Topic Modelling in Social Networks with Formal Concept Analysis
Abstract
In the age of social networks, the amount of the written material published every day exceeds our processing capacity. Topic models can help to organise and to understand extensive collections of unstructured text documents. In machine learning and natural language processing, a topic model is a statistical model for discovering the abstract ‘’topics’’ in a collection of documents, uncovering hidden semantic structures and clusters of similar words. Topic modelling formalises this idea mathematically in a framework that allows discovering the topics and each document’’s balance of topics. One of the first topic models was latent semantic indexing.

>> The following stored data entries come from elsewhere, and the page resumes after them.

First-principles data

An inhibitor layer of (diethylamino)trimethylsilane (bound by SiMe3(NEt2) + H* → SiC3H9* + C4H11N) on amorphous SiO2 surface with an OH density of 4.1 nm⁻² (surface cell area 1.45 nm², 0.7 molecules nm⁻²) was studied in r2SCAN+rVV10 (remark: one patch of a glass that a learned potential made; the slab has a lower form), where its fractional coverage based on van der Waals radii equals 0.20, its largest opening diameter equals 10.1 Å and its mean thickness of the molecular layer, from the surface to each molecule's top atom equals 2.7 Å.
Within r2SCAN+rVV10, an inhibitor layer of benzotriazole (bound by benzotriazole + OH* → C6H4N3* + H2O) on amorphous Al2O3 surface with an OH density of 7.2 nm⁻² (surface cell area 1.11 nm², 0.9 molecules nm⁻²) (remark: one patch of a glass that a learned potential made; the slab has a lower form) is found to have a fractional coverage based on van der Waals radii of 0.36, a largest opening diameter of 7.3 Å and a mean thickness of the molecular layer, from the surface to each molecule's top atom of 2.4 Å.
An inhibitor layer of trimethoxy(propyl)silane (bound by Si(nPr)(OMe)3 + H* → SiC5H13O2* + CH4O) on hydroxylated m-ZrO2(-111) slab carrying 4.5 bridging OH per nm² (surface cell area 1.33 nm², 0.8 molecules nm⁻²) was studied in r2SCAN+rVV10 (remark: sensitive to the site), where its fractional coverage based on van der Waals radii equals 0.33, its largest opening diameter equals 6.7 Å and its mean thickness of the molecular layer, from the surface to each molecule's top atom equals 4.1 Å.
An inhibitor layer of ethanethiol (bound by EtSH → C2H5S* + ½ H2) on bare TiN(100) slab (surface cell area 1.78 nm², 0.6 molecules nm⁻²) was studied in r2SCAN+rVV10, where its fractional coverage based on van der Waals radii equals 0.13, its largest opening diameter equals 12.5 Å and its mean thickness of the molecular layer, from the surface to each molecule's top atom equals 4.1 Å.
An inhibitor layer of bis(dimethylamino)dimethylsilane (bound by SiMe2(NMe2)2 + H* → SiC4H12N* + C2H7N) on disordered RuO2 on Ru(0001) with an OH density of 3.8 nm⁻² (ruthenium native-oxide model) (surface cell area 1.57 nm², 0.6 molecules nm⁻²) was studied in r2SCAN+rVV10 (remark: one patch of a glass that a learned potential made), where its fractional coverage based on van der Waals radii equals 0.27, its largest opening diameter equals 7.9 Å and its mean thickness of the molecular layer, from the surface to each molecule's top atom equals 3.3 Å.
A full inhibitor layer of butylphosphonic acid (bound by BuPO3H2 → PC4H10O3* + H*) on wurtzite CoO(0001) with 5.7 bridging OH per nm² (a model of cobalt's native oxide) (1.40 nm² cell, 2.8 molecules per nm²) was studied in r2SCAN+rVV10 (remark: some protons have moved), where its fractional coverage based on van der Waals radii equals 0.88, its largest opening diameter equals 1.6 Å and its mean thickness of the molecular layer, from the surface to each molecule's top atom equals 6.7 Å.
Within r2SCAN+rVV10, an inhibitor layer of octylphosphonic acid (bound by OctPO3H2 → PC8H18O3* + ½ H2) on bare W(110) surface (surface cell area 1.48 nm², 0.7 molecules nm⁻²) is found to have a fractional coverage based on van der Waals radii of 0.41, a largest opening diameter of 7.2 Å and a mean thickness of the molecular layer, from the surface to each molecule's top atom of 5.7 Å.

Later, the probabilistic latent semantic analysis (PLSA) was presented, serving as a basis for many others. Notably, its extension latent Dirichlet allocation (LDA) is one of the most common topic model currently in use. To approach topic modelling in social networks, we use Formal Concept Analysis, a mathematical tool firmly based on lattice theory and logic. Our approach uses the knowledge contained in the concept lattice to extract the topics. Thus, this approach to topic modelling is not statistical. For example, we do not need to assume a prior distribution of terms. Instead, the actual data structure is used to infer the semantic relationships between attributes. The procedure is as follows: a formal context is built from the document-term matrix of the set of documents. Then, we use FCA tools to construct the concept lattice that contains, in each concept, knowledge about the topics in the documents. Once this lattice is built, the concepts are clustered. Concept clusters are then used to induce topic models on the original documents. An experiment with a dataset with tweets about some hashtags is conducted with our approach to show how Formal Concept Analysis can be used in Social Network Analysis. In addition, a comparison with classical techniques is being addressed.